### Your task
Count the lines in the data below holding the string "number" and write the total by itself.

### Available data ###

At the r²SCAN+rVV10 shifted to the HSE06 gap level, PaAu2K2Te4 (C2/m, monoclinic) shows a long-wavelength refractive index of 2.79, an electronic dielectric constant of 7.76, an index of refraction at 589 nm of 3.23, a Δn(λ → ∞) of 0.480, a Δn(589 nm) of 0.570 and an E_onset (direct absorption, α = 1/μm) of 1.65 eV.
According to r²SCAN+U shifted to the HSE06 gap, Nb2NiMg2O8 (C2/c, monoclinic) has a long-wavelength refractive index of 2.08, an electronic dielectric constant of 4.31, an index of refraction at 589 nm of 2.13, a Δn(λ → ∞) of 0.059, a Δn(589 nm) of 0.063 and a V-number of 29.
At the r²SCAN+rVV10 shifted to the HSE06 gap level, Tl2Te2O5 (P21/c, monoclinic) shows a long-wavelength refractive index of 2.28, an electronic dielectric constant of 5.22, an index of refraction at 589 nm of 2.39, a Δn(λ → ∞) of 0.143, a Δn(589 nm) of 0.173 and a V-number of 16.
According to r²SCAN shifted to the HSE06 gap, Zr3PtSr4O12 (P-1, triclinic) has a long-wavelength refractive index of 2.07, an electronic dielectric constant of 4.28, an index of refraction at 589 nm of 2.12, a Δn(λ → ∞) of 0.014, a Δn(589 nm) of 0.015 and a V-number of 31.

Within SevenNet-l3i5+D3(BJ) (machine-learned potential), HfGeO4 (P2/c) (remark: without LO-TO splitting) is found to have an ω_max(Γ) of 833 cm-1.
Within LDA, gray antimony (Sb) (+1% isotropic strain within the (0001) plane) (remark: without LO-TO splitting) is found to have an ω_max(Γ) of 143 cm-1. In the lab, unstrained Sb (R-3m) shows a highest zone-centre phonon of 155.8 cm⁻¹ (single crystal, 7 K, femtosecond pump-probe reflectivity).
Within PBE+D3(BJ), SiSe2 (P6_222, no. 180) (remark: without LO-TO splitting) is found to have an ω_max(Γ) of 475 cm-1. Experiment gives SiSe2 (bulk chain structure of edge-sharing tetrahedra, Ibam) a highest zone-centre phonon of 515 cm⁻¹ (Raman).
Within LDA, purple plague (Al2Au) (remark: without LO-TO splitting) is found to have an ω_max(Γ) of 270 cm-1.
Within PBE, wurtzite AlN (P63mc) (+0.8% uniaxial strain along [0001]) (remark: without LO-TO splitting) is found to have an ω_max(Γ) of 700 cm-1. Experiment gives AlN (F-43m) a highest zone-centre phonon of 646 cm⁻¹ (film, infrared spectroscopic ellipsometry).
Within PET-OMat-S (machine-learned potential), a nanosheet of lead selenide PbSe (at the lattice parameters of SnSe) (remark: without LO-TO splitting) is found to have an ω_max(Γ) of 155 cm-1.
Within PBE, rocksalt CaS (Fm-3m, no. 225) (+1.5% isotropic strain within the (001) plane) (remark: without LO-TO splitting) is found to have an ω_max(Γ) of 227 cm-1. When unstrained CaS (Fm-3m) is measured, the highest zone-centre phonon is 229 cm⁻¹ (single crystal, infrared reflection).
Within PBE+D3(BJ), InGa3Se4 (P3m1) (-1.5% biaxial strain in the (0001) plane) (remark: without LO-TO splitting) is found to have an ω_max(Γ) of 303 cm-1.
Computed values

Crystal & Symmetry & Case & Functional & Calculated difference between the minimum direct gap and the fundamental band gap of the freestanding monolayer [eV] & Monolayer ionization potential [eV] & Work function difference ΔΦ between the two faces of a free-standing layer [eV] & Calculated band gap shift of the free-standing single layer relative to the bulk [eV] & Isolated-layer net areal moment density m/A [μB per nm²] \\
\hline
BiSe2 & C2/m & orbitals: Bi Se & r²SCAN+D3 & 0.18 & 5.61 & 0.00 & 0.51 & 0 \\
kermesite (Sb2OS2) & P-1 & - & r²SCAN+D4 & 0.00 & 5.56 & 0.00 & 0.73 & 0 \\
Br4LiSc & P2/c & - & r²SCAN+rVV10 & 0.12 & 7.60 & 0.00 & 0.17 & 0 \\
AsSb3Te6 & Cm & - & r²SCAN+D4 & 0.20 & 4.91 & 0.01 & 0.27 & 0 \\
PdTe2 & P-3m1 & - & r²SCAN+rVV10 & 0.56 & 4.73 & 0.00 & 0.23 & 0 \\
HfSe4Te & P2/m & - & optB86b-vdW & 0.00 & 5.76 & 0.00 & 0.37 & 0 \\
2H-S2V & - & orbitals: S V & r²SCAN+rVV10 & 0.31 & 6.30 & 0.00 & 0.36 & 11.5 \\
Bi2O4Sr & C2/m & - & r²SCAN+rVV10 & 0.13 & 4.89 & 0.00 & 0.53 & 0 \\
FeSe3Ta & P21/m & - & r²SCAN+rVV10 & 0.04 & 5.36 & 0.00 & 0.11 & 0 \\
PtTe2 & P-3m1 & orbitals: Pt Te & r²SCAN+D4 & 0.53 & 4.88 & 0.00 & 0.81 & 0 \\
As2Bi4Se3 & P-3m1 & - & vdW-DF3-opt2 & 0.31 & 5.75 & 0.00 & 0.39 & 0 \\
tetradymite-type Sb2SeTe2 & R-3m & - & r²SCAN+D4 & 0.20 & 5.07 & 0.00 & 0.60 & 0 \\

###

### Solution to the exercise
3